# INSTRUCTIONS TO FOLLOW
Please list every calendar year mentioned in the text about the series Fauda below, in order of appearance.

# TEXT FOR ANALYSIS

Fauda is an Israeli-produced television series that first aired in 2015. It was soon picked up by the streaming service Netflix and is currently in its third season. In 2017, the New York Times named Fauda one of the best international TV shows of the year. It is undoubtedly the most widely viewed Israeli cultural production in decades. It may even be the most popular creative work from or about Israel since the 1960 Hollywood film Exodus (based on the Leon Uris novel of the same name).
If Exodus popularized the Israeli version of the Nakba and the establishment of the state of Israel, disseminating it to a massive audience, Fauda could do the same for Israel’s apartheid-like system, promoting an alternate version of reality that serves as an effective tool of Israeli propaganda.
The series focuses on a unit of special forces in the Israeli military, known in Hebrew as Mista’arvim, which translates roughly as Arabized or Arabists. The unit consists of military operatives who disguise themselves as Palestinian Arabs to infiltrate Palestinian society as civilians. They’re tasked with collecting information and abducting or killing Palestinians living under occupation. The television series has been critiqued in the media, but has also received a preponderance of favorable reviews. Despite extensive coverage, three aspects of Fauda have not received the attention they deserve.
Violations of International Law
In this series, as in official Israeli discourse, Mista’arvim serve a “counter-terrorism” purpose. Yet, the TV series never mentions that the very existence of the Mista’arvim runs counter to the ethics of war. Under International Humanitarian Law (IHL), military forces are forbidden from impersonating civilians to kill, injure, or capture them, and violation of this principle constitutes the war crime of “perfidy.” Yet the ethical and legal transgression that underlies the unit’s very purpose and goals does not appear to be acknowledged in the TV show.
IHL also requires belligerents to distinguish between combatants and non-combatants, and to refrain from attacking non-combatants, but almost every major operation that the unit conducts involves brutalizing civilians or invading their homes. The series also normalizes the use of torture on prisoners and abductees, who are routinely subjected to gratuitous physical violence. This may seem to be a frank admission on the part of the show’s creators of the widespread use of torture by Israelis against Palestinians. But the use of violence against Palestinian detainees is so frequent that the viewer is liable to become desensitized. Moreover, some of the worst excesses are often objected to by Israeli actors who are not engaging in them, as if to imply that these actions are the results of a few Israelis going rogue rather than a state-sanctioned practice.

# GIVEN DATA
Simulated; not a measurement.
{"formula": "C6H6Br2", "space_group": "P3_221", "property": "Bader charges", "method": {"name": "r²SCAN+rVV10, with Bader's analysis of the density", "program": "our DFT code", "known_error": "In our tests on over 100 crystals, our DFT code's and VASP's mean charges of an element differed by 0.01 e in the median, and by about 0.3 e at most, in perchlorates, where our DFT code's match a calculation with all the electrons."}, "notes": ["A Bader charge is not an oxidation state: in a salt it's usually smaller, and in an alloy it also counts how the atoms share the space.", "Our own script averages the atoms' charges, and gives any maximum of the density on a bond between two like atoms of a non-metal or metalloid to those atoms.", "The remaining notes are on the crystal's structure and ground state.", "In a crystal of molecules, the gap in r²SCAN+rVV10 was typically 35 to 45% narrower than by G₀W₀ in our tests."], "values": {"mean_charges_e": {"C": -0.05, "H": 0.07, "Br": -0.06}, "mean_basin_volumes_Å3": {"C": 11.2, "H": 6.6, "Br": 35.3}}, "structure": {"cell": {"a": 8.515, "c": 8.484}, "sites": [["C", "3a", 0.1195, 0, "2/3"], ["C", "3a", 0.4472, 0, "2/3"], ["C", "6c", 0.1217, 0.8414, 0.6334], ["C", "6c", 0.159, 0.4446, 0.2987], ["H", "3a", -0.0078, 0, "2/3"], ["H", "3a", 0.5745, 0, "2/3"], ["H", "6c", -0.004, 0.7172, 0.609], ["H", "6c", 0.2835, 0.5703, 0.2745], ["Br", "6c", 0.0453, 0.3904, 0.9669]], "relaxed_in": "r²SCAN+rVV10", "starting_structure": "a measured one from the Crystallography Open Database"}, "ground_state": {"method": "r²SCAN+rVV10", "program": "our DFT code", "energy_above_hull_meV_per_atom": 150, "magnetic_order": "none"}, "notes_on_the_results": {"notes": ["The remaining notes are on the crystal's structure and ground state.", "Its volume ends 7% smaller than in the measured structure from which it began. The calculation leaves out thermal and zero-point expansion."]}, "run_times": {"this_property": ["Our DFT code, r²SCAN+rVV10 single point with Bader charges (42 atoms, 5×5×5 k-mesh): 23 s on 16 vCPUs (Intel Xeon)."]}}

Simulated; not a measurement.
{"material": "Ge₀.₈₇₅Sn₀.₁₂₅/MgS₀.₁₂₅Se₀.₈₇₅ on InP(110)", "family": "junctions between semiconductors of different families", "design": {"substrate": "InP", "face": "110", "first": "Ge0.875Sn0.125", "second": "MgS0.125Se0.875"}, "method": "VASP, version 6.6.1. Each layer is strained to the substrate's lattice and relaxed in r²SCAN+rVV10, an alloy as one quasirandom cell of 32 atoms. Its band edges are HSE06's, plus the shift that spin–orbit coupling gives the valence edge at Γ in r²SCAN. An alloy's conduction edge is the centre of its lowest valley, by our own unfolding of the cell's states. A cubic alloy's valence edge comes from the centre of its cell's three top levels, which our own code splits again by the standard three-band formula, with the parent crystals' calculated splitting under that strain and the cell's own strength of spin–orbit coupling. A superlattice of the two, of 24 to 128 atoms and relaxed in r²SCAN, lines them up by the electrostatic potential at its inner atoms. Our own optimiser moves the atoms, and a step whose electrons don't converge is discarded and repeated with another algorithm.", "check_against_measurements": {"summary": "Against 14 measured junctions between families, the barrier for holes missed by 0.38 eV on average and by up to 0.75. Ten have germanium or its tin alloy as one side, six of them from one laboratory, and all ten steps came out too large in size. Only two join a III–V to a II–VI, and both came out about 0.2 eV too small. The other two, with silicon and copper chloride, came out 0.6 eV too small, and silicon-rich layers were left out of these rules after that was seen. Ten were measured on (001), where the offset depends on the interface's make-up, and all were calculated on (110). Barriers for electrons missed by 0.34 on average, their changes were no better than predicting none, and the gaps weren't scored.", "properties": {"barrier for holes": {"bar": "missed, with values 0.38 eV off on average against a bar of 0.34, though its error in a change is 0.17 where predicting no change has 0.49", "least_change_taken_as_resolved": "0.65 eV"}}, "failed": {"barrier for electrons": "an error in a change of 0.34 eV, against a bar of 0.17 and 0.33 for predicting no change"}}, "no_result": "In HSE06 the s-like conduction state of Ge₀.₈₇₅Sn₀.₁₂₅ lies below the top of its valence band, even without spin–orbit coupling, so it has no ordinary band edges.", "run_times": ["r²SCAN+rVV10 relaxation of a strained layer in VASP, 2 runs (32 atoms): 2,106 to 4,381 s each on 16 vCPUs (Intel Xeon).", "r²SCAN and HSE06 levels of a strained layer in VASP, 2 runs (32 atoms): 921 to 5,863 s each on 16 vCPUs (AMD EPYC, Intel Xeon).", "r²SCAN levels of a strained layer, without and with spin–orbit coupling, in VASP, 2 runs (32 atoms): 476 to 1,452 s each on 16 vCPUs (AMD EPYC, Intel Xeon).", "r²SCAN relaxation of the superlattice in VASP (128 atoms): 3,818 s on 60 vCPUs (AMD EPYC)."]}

# EXERCISE SOLUTION
- 2015
- 2017
- 1960